Personality wise I like really weird funny people. Not annoying, loud ones, but quiet people that act really strangely sometimes. I like people that can make me laugh. I like people with a certain complexity, though. So not just funny and weird, because after awhile those traits start to annoy me if someone is just joking all the time about everything. I like quiet, artistic, creative people. Like my boyfriend and I used to spend all night recording ourselves playing guitar, or share poems and stories we had written.

 

I like them to share interests with me, but not be my clone. I like to be able to show them new things that I like, and have them do the same. Like I've shared a lot of music with my boyfriend. A lot. And he has too, and I've gotten into some genres of music and some artists I'd never listened to before because of it. I mostly listen to metal, he listens to punk and psychedelic music from the 70's haha.

 

Beliefs.... I like them to share some beliefs like moral beliefs and stuff, but again, not be a clone. I think that being a little different in terms of stuff like that would be desirable because it's give sometime to have intelligent conversations about. As long as they're chill and not hostile about it, sometimes a bit of healthy debate is alright and opens you to new ideas I guess. I don't really care about religion as long as no one tries to convert me.
***
Problem statement » In the passage on liked personality traits and beliefs, which kind of music does the writer mostly listen to?

Source material »
***
r²SCAN+rVV10 gives hexagonal La5Si3Br in P6_3/mcm a ρ_calc of 5.67 g/cm3, an energy above the convex hull of competing phases of 42 meV atom⁻¹, a cohesive energy (E_coh) of 5.07 eV/atom and a DOS at the Fermi level of 0.46 per eV per atom.

r²SCAN gives tetragonal YZr8Al3 in P4/mmm a ρ_calc of 5.78 g/cm3, an energy above the convex hull of competing phases of 44 meV atom⁻¹, a cohesive energy (E_coh) of 5.30 eV/atom and a DOS at the Fermi level of 0.94 per eV per atom.

r²SCAN predicts that La2MoN3 in Immm has a ρ_calc of 7.26 g/cm3, an energy above the convex hull of competing phases of 39 meV atom⁻¹, a cohesive energy (E_coh) of 5.91 eV/atom and a DOS at the Fermi level of 0.45 per eV per atom.

r²SCAN predicts that tetragonal Mn3Fe3Co2Ni4 in P4mm has a ρ_calc of 7.93 g/cm3, an energy above the convex hull of competing phases of 56 meV atom⁻¹, a cohesive energy (E_coh) of 4.50 eV/atom and a DOS at the Fermi level of 0.78 per eV per atom.

r²SCAN gives rhombohedral LiPt2AlO6 in R3 a ρ_calc of 8.61 g/cm3 and a cohesive energy (E_coh) of 4.84 eV/atom.

r²SCAN predicts that trigonal Bi2Mg4O9 in P-3c1 has a ρ_calc of 6.35 g/cm3, an energy above the convex hull of competing phases of -8 meV atom⁻¹ and a cohesive energy (E_coh) of 4.50 eV/atom.

r²SCAN predicts that epsilon-NbN in P63/mmc has a ρ_calc of 8.25 g/cm3, an energy above the convex hull of competing phases of -99 meV atom⁻¹, a cohesive energy (E_coh) of 6.94 eV/atom and a DOS at the Fermi level of 0.13 per eV per atom. In the lab, NbN (hexagonal) shows a density of 8.4 g/cm³. In the lab, NbN (phase not stated) shows a cohesive energy of 347 kcal/mol.

r²SCAN predicts that tetragonal HfZr4Ta2Nb3Al30 in I4mm has a ρ_calc of 5.02 g/cm3, an energy above the convex hull of competing phases of 26 meV atom⁻¹, a cohesive energy (E_coh) of 4.75 eV/atom and a DOS at the Fermi level of 0.24 per eV per atom.

r²SCAN predicts that monoclinic Ca2HfSnO6 in P2_1/c has a ρ_calc of 6.27 g/cm3, an energy above the convex hull of competing phases of -6 meV atom⁻¹ and a cohesive energy (E_coh) of 6.17 eV/atom.

GGA-PBEsol predicts that cubic Er2Ir6B in Fm-3m has a ρ_calc of 18.64 g/cm3, an energy above the convex hull of competing phases of -54 meV atom⁻¹ and a DOS at the Fermi level of 0.42 per eV per atom.

r²SCAN gives tetragonal Na3CuTa2Sb2O12 in P4_2/n a ρ_calc of 6.82 g/cm3, an energy above the convex hull of competing phases of 46 meV atom⁻¹ and a cohesive energy (E_coh) of 5.27 eV/atom.

r²SCAN gives SrSc6Bi3 in P4mm a ρ_calc of 5.77 g/cm3, an energy above the convex hull of competing phases of 165 meV atom⁻¹, a cohesive energy (E_coh) of 3.76 eV/atom and a DOS at the Fermi level of 0.58 per eV per atom.

r²SCAN gives trigonal CsK2YNb2O8 in P-3m1 a ρ_calc of 3.95 g/cm3, an energy above the convex hull of competing phases of 7 meV atom⁻¹ and a cohesive energy (E_coh) of 5.86 eV/atom.

r²SCAN gives orthorhombic ZrNb2AlC2 in Cmcm a ρ_calc of 6.40 g/cm3, an energy above the convex hull of competing phases of 17 meV atom⁻¹, a cohesive energy (E_coh) of 6.95 eV/atom and a DOS at the Fermi level of 0.34 per eV per atom.

r²SCAN gives L10 CoNi in P4/mmm a ρ_calc of 9.19 g/cm3, an energy above the convex hull of competing phases of 12 meV atom⁻¹, a cohesive energy (E_coh) of 4.70 eV/atom and a DOS at the Fermi level of 0.62 per eV per atom.

r²SCAN predicts that Cu3Si in P63/mmc has a ρ_calc of 7.80 g/cm3, an energy above the convex hull of competing phases of 24 meV atom⁻¹, a cohesive energy (E_coh) of 4.14 eV/atom and a DOS at the Fermi level of 0.25 per eV per atom.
Simulation summary

DD-r2SCANH run on Te2Br (space group Pnma), I dopant on a Br site (I_Br) (site 2 of 2), 1 in 16 finished: calculated maximum gap around the Fermi energy = 0.843 eV, calculated energy gap between occupied and unoccupied states = 0.843 eV [measured: undoped Te2Br (phase not stated): band gap = 0.6 eV (single crystal, electrical conductivity vs temperature)]
M06-SX run on TiHf2GeO8 (space group P2/m) finished: calculated maximum gap around the Fermi energy = 4.416 eV, calculated energy gap between occupied and unoccupied states = 4.416 eV
r2SCAN+rVV10 run on InLaSr2Te4 (space group P2/m), neutral Te-site vacancy (V_Te) (next to 1 In, 2 La and 3 Sr), 32-atom cell (remark: doubtful: the moment doesn't fit the electron count, so bands are partly filled on this k-mesh) finished: calculated maximum gap around the Fermi energy = 0.237 eV, calculated energy gap between occupied and unoccupied states = 0.000 eV
GW (G0W0@PBE) run on tetragonal zircon BiVO4 (space group I41/amd), Ag substituting for Bi, 1 in 8 finished: calculated maximum gap around the Fermi energy = 2.520 eV, calculated energy gap between occupied and unoccupied states = 1.442 eV
HSE06 hybrid DFT run on SnNiCu2O4 (space group P2/m), Co dopant on a Cu site (Co_Cu) (site 2 of 2), 25% Co finished: calculated maximum gap around the Fermi energy = 0.825 eV, calculated energy gap between occupied and unoccupied states = 0.825 eV, total spin magnetic moment of the cell = 6 μB, highest spin magnetic moment among all atomic sites = 2.017 μB
HSE06 hybrid DFT run on TaSrNO2 (space group I4cm), C dopant on a N site (C_N), 1 in 8 (remark: doubtful) finished: calculated maximum gap around the Fermi energy = 1.243 eV [measured: undoped TaSrNO2 (I4/mcm): band gap = 2.1 eV]
HSE06 hybrid DFT run on Li2BaCaP2 (space group P-3m1), Cs substituting for Ba, 1 in 4 finished: calculated maximum gap around the Fermi energy = 1.470 eV, calculated energy gap between occupied and unoccupied states = 0.000 eV
HSE06 hybrid DFT run on ZnS (space group P3m1), Ir dopant on a Zn site (Ir_Zn) (site 1 of 8), 3.12% Ir (remark: doubtful: the moment doesn't fit the electron count, so bands are partly filled on this k-mesh) finished: calculated maximum gap around the Fermi energy = 0.447 eV, calculated energy gap between occupied and unoccupied states = 0.000 eV, total spin magnetic moment of the cell = 1.5 μB, highest spin magnetic moment among all atomic sites = 0.927 μB [measured: ZnS (sphalerite, F-43m): band gap = 3.8 eV (p-type)]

{"formula": "intermetallic Hf6CoBi2", "sg": "P-62m", "xc": "r2SCAN", "unscreened free-electron (Drude) plasma energy [eV]": 3.27, "smallest eigenvalue of the unscreened plasma frequency tensor [eV]": 1.69, "lowest plasmon energy ħω_pl [eV]": 18.02, "αs (opaque sample) [%]": 46, "daylight transmittance of a 10 nm film [%]": 25, "hyperbolic window width [eV]": 0.00}
{"formula": "Sc3Si5 (scandium silicide)", "sg": "Fdd2", "xc": "r2SCAN", "unscreened free-electron (Drude) plasma energy [eV]": 3.22, "smallest eigenvalue of the unscreened plasma frequency tensor [eV]": 2.70, "lowest plasmon energy ħω_pl [eV]": 17.24, "αs (opaque sample) [%]": 43, "daylight transmittance of a 10 nm film [%]": 19, "hyperbolic window width [eV]": 0.00}
{"formula": "intermetallic Ba2MgZn3Al4", "sg": "P-4m2", "xc": "r2SCAN", "unscreened free-electron (Drude) plasma energy [eV]": 4.82, "smallest eigenvalue of the unscreened plasma frequency tensor [eV]": 4.50, "lowest plasmon energy ħω_pl [eV]": 11.22, "−ε′/ε″ (633 nm)": 0.18, "αs (opaque sample) [%]": 40, "daylight transmittance of a 10 nm film [%]": 25}
{"formula": "intermetallic MgIn3Ga4", "sg": "C2/m", "xc": "r2SCAN", "unscreened free-electron (Drude) plasma energy [eV]": 7.62, "smallest eigenvalue of the unscreened plasma frequency tensor [eV]": 7.04, "lowest plasmon energy ħω_pl [eV]": 12.28, "−ε′/ε″ (633 nm)": 1.4, "αs (opaque sample) [%]": 14, "daylight transmittance of a 10 nm film [%]": 11}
Simulation summary

Within r²SCAN, Y3Mg3PdCuAu in P-6, #174 is found to have a volume-specific absorption cross-section σ_abs/V of a small sphere in H₂O (400–700 nm) of 24 μm²/μm³ and a volume-specific absorption cross-section σ_abs/V of a small sphere in H₂O (700–1350 nm) of 5.6 μm²/μm³. BaTe5 in Cmmm was studied in r2SCAN+rVV10, where its volume-specific absorption cross-section σ_abs/V of a small sphere in H₂O (400–700 nm) equals 16 μm²/μm³ and its volume-specific absorption cross-section σ_abs/V of a small sphere in H₂O (700–1350 nm) equals 4.2 μm²/μm³. Ti3Ni2Ga3 in P-62m, #189 was studied in r²SCAN, where its volume-specific absorption cross-section σ_abs/V of a small sphere in H₂O (400–700 nm) equals 13 μm²/μm³ and its volume-specific absorption cross-section σ_abs/V of a small sphere in H₂O (700–1350 nm) equals 3.8 μm²/μm³. Within r²SCAN, Sr2Au3 in Cmcm, #63 is found to have a volume-specific absorption cross-section σ_abs/V of a small sphere in H₂O (400–700 nm) of 26 μm²/μm³ and a volume-specific absorption cross-section σ_abs/V of a small sphere in H₂O (700–1350 nm) of 12 μm²/μm³. Y2CmN3 in P-3m1, #164 was studied in r²SCAN, where its volume-specific absorption cross-section σ_abs/V of a small sphere in H₂O (400–700 nm) equals 11 μm²/μm³ and its volume-specific absorption cross-section σ_abs/V of a small sphere in H₂O (700–1350 nm) equals 5.1 μm²/μm³. Within r²SCAN, ScHfCu4 in F-43m, #216 is found to have a volume-specific absorption cross-section σ_abs/V of a small sphere in H₂O (400–700 nm) of 19 μm²/μm³ and a volume-specific absorption cross-section σ_abs/V of a small sphere in H₂O (700–1350 nm) of 6.2 μm²/μm³. Within r²SCAN, Ti3MnRu2Al3 in P-62m, #189 is found to have a volume-specific absorption cross-section σ_abs/V of a small sphere in H₂O (400–700 nm) of 8.3 μm²/μm³ and a volume-specific absorption cross-section σ_abs/V of a small sphere in H₂O (700–1350 nm) of 3.5 μm²/μm³. Nb2Pd3 in I4/mmm was studied in r²SCAN, where its volume-specific absorption cross-section σ_abs/V of a small sphere in H₂O (400–700 nm) equals 15 μm²/μm³ and its volume-specific absorption cross-section σ_abs/V of a small sphere in H₂O (700–1350 nm) equals 3.2 μm²/μm³.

r2SCAN run on Zr3HfMg3 in P63/m finished: E_form = 0.03 eV atom⁻¹
r²SCAN+rVV10 run on CaHg2Br6 in C2/c finished: E_form = -1.08 eV atom⁻¹
r2SCAN run on Ca2Co2SiC in Immm finished: E_form = -0.32 eV atom⁻¹
r²SCAN+rVV10 run on AgCe2Cs3S6 in C2/m finished: E_form = -1.62 eV atom⁻¹
r2SCAN run on Hf2NiAs in P21/m finished: E_form = -0.86 eV atom⁻¹
r2SCAN run on Al4ScSr in F-43m finished: E_form = -0.31 eV atom⁻¹
r2SCAN run on Zn3MgCa2Ge4 in P-4m2 finished: E_form = -0.41 eV atom⁻¹
r²SCAN+rVV10 run on C9H6CoN8O2 in C2 finished: E_form = 0.08 eV atom⁻¹
r2SCAN run on Ir4Y5Si14 in P21/c finished: E_form = -0.81 eV atom⁻¹
r2SCAN run on Ga6Cr2Ti3 in Pmmn finished: E_form = -0.36 eV atom⁻¹
r2SCAN run on LiBH3 in C2/m finished: E_form = -0.37 eV atom⁻¹
r²SCAN+rVV10 run on ThLi2Cs2Te4 in C2/m finished: E_form = -1.42 eV atom⁻¹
Simulation summary

Calculations on MoFe2Pt3 [P4/mmm, tetragonal] with HSEsol yield an electronic density of states near the Fermi level (within about 0.2 eV) of 0.419 states/eV per atom, a spin polarization near the Fermi level of -24.24 % and a max. atomic spin moment m_s of 3.465 Bohr magnetons. Calculations on the BaAu4As2 (100) surface [C2/m, monoclinic] (8.0 Å thick layer) with HISS yield an electronic density of states near the Fermi level (within about 0.2 eV) of 0.141 states/eV per atom. With r2SCAN, we obtain for the Hf2TaRu (110) surface [P4/mmm, tetragonal] (6.8 Å thick layer) an electronic density of states near the Fermi level (within about 0.2 eV) of 0.943 states/eV per atom. Calculations on the Pd4Au3 (110) surface [Immm, orthorhombic] (11.4 Å thick layer) with r2SCAN+D3(BJ)-ATM yield an electronic density of states near the Fermi level (within about 0.2 eV) of 1.222 states/eV per atom. Calculations on the MoPt6Ni5 (001) surface [Immm, orthorhombic] (11.4 Å thick layer) with r2SCAN yield an electronic density of states near the Fermi level (within about 0.2 eV) of 0.845 states/eV per atom, a spin polarization near the Fermi level of -44.42 % and a max. atomic spin moment m_s of 0.863 Bohr magnetons. With PBEsol, we obtain for a (110) film of Sc2HfGa (about 9 Å thick (on the ordered crystal's own axes), with In for the outermost Ga) an electronic density of states near the Fermi level (within about 0.2 eV) of 1.357 states/eV per atom. With WC, we obtain for the Au5Sn4 (110) surface [I4/m, tetragonal] (14.4 Å thick layer) an electronic density of states near the Fermi level (within about 0.2 eV) of 0.412 states/eV per atom. With r2SCAN, we obtain for the LiZrSe2 (10-10) surface [P-3m1, trigonal] (9.6 Å thick layer) an electronic density of states near the Fermi level (within about 0.2 eV) of 0.319 states/eV per atom. Calculations on the TiMo4 (0001) surface [R-3m, rhombohedral] (13.6 Å thick layer) with HSE06 yield an electronic density of states near the Fermi level (within about 0.2 eV) of 0.474 states/eV per atom. Calculations on the Pd3Au8 (100) surface [C2/m, monoclinic] (8.6 Å thick layer) with HISS yield an electronic density of states near the Fermi level (within about 0.2 eV) of 0.200 states/eV per atom. Calculations on the Nb3W4Mo (110) surface [P4mm, tetragonal] (11.2 Å thick layer) with HSEsol yield an electronic density of states near the Fermi level (within about 0.2 eV) of 0.574 states/eV per atom. With LDA, we obtain for the CuAl5 (110) surface [Pmmm, orthorhombic] (4.5 Å thick layer) (remark: doubtful) an electronic density of states near the Fermi level (within about 0.2 eV) of 0.431 states/eV per atom.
***
Solution to this exercise » Metal